Wind turbines work best in a consistent breeze. If only. Indeed, the Chinese wind energy industry finds itself utterly becalmed. Since listing just over a year ago, shares in the two biggest wind turbine makers – Sinovel and Goldwind (numbers two and three in the world by capacity, after Vestas) – have fallen about two-thirds. This week Goldwind warned of a 75 per cent fall in profits for 2011.
To be fair, China’s turbine makers have a lot to contend with. After the government set targets five years ago for renewable energy to make up a sixth of the country’s power by 2020, nearly 100 manufacturers piled in. Now that the market is cooling, competition is starting to bite.

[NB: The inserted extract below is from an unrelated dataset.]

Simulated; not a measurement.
{"formula": "TiCo", "space_group": "Pm-3m", "property": "relaxed structure and ground state", "method": {"name": "vdW-DF-cx", "program": "VASP 6.6.1", "in_general": "The crystal is relaxed with density functional theory in VASP, a plane-wave PAW code, using vdW-DF-cx, a nonlocal van der Waals functional, with spin. DFT starts from a learned potential's guess (PET-MAD or PET-OMat) where that lies near the starting structure, and from the starting structure too where the guess goes far. A few collinear magnetic orders are tried wherever a moment survives, and the relaxation keeps the starting symmetry unless such an order lowers it. All this is at 0 K, for perfectly ordered crystals, without zero-point energy, spin–orbit coupling or a Hubbard U. VASP gives the energies, forces and stresses, and our own optimiser moves the atoms and the cell, with the stress corrected for the finite cutoff.", "caveats": ["This functional's exchange is a GGA's, which makes a magnetic insulator's gap far too narrow, or closes it. In our test rev-vdW-DF2 gave NiCl₂ 1.0 eV, where HSE06 gave 4.2."]}, "notes": ["This functional's exchange is a GGA's, which makes a magnetic insulator's gap far too narrow, or closes it. In our test rev-vdW-DF2 gave NiCl₂ 1.0 eV, where HSE06 gave 4.2."], "structure": {"cell": {"a": 2.945}, "sites": [["Ti", "1a", 0, 0, 0], ["Co", "1b", 0.5, 0.5, 0.5]], "relaxed_in": "vdW-DF-cx", "starting_structure": "a calculated one from the Materials Project", "before_relaxation": {"space_group": "Pm-3m", "cell": {"a": 2.986}, "sites": [["Ti", "1a", 0, 0, 0], ["Co", "1b", 0.5, 0.5, 0.5]]}}, "values": {"volume_Å3_per_atom": 12.77, "density_g_per_cm3": 6.95, "formation_energy_eV_per_atom": -0.407, "band_gap_eV": 0.0, "magnetic_order": "ferromagnetic", "net_spin_moment_μB_per_formula_unit": 0.75, "largest_atomic_spin_moment_μB": 0.79}, "notes_on_the_results": {"notes": ["Relaxed TiCo: space group Pm-3m, 2 atoms in the primitive cell, 12.77 Å³ per atom, 6.95 g/cm³", "Neighbours: Ti has 8 Co at 2.55 Å and 6 Ti at 2.94 Å. Co has 8 Ti at 2.55 Å and 6 Co at 2.94 Å.", "Formation energy: −0.407 eV per atom, from ω-Ti (space group P6/mmm; vdW-DF-cx puts this form 14 meV per atom lower than hcp Ti) and ferromagnetic hcp Co (space group P6_3/mmc).", "Magnetism: ferromagnetic, with a net moment of 0.75 μB per formula unit (μ₀M = 0.342 T). The moments within atomic spheres, whose radii are about 0.4 of each atom's shortest bond and so grow with it, are Co 0.79 μB.", "This is the lowest state found from five collinear starts. On the structure relaxed from parallel spins, rougher runs with fewer k-points give the states these energies in meV per Co, by the share of Co–Co pairs that are opposed: parallel, −14.5; all at 2.94 Å (0.4 μB on Co), −5.1; 2/3 at 2.94 Å (0.3 μB on Co), −0.8; 1/3 at 2.94 Å (0.2 μB on Co), −0.5; no moments, 0. With each relaxed and with the full k-points, the best other state lies 15.6 meV per Co higher.", "Band gap (vdW-DF-cx): none, so it is a metal. The density of states at the Fermi level, averaged over about 0.1 eV, is 1.04 per eV per atom. Its spin polarisation is 22%, in favour of the majority spin."]}, "run_times": {"this_calculation": ["VASP, vdW-DF-cx single point, 17 runs: from 13 s (2 atoms, 1,458 k-points, light settings) to 9.7 min (8 atoms, 1,372 k-points, spin-polarised) on 16 vCPUs, summing to 36 min.", "The learned potential PET-OMat, finite-difference Hessian to precondition DFT's relaxation, 16 runs: from 6 s (4 atoms) to 10 s (2 atoms) on 4 vCPUs (AMD EPYC), summing to 2.1 min.", "VASP, vdW-DF-cx relaxation, 17 runs: from 68 s (2 atoms, 4,394 k-points, 3 steps) to 39 min (8 atoms, 196 k-points, spin-polarised, 8 steps) on 16 vCPUs, summing to 2.2 h.", "VASP, vdW-DF-cx relaxation, unconverged, 2 runs (2 atoms, spin-polarised, 26 steps): 7.8 min (5,488 k-points) and 11 min (4,394 k-points) on 16 vCPUs (AMD EPYC).", "VASP, vdW-DF-cx single point with band energies (2 atoms, 4,394 k-points, bands at 176 k-points, spin-polarised): 53 s on 16 vCPUs (AMD EPYC).", "Together these used 51 vCPU-hours."]}}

Newly added wind power capacity fell for the first time last year, by 5 per cent, and is set to decline more sharply in 2012. The price of wind-generated electricity is twice that of coal, so State Grid – China’s largest grid operator in charge of connecting power with distributors – has little incentive to do any connecting. More than a quarter of installed capacity remains unlinked to the grid.
As with any maturing business cycle, though, the troubles will probably favour the biggest manufacturers. The top domestic makers have increased their share of the domestic wind market at the expense of smaller contenders and overseas competitors. Vestas’ share of the Chinese market fell almost a third last year.